Kempner was smart about fashion. She loved couture and was an avid client of houses such as Christian Lacroix, Valentino, Ungaro, Oscar de la Renta, Tom Ford and Jean Paul Gaultier. She revealed that her father had once told her: "You'll never make it on your face, so you'd better be interesting." Harsh words but Kempner was realistic enough to take them to heart. She has been known to say that her intellect was not her forte and that she appealed to intellectuals only because she had so much to learn from them.

"At first, clothes were a façade, but as my personality evolved, there was a merger," she said in 1977. "I'm a plain-looking female, so it's comfortable for me to dress well and present my best side. That doesn't mean I'm competitive.

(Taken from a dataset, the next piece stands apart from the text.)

amorphous As34Se39S27 / ML-r2SCAN+rVV10 (remark: a learned potential made the glass) / density 3.8 g/cm^3
Cu2 Pt1 in P-3m1, No. 164 / ML-PBEsol / estimated VBM–CBM gap 0.0 eV
Sn3O2(SO4) in P21/m / ML-r2SCAN and r2SCAN+rVV10 / clamped-ion dielectric permittivity ε(∞) 4.2
KTi12Ga3C6O6 in P-62m / ML-r2SCAN / K_0 108 GPa
tetragonal zinc cyanamide (110)/cubic silicon(110) / ML-r2SCAN+rVV10 with HSE06 band edges / valence band offset of ZnCN2 with respect to Si -2.2 eV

I love looking at beautiful, well-dressed women."

Kempner was a firm believer in fashion rules. A few of her favourites and some to live by: "Spend the money", "Dress for lunch" and "Make an Effort". These are universal truths, the first of two of which should be interpreted according to your lifestyle, but making an effort should apply to all of us.

Survived by her husband of 53 years, banker Thomas L Kempner, two sons, a daughter and six grandchildren, Kempner is remembered fondly by fashion designers. Pierre Berge told WWD: "She was a true friend and very faithful. She was very elegant and generous. She belonged to an era that no longer exists. An era of the café society and women who went back and forth from St. Moritz to Nassau. She had a free spirit. And she was always a great champion of creativity. Yves and I are both very sad." Ungaro said: "There are few women like that anymore."
 
I have to say.. i think i disagree with her father..i think she was absolutely beautiful in her later years..
 
Now that was an example of a CHIC older woman, Mrs. Kempner was. Well-turned out, great hair, wore what worked for her. Other older ladies with that sort of chic include Mica Ertegun.
 
she was uber-chic at least....

there are so many other ancient society couture clotheshangers- but she was the best and carried off the clothes better than the teenage models on the runway!
 
need to revive this thread- Nan Kempner had an amazing style!!!!!!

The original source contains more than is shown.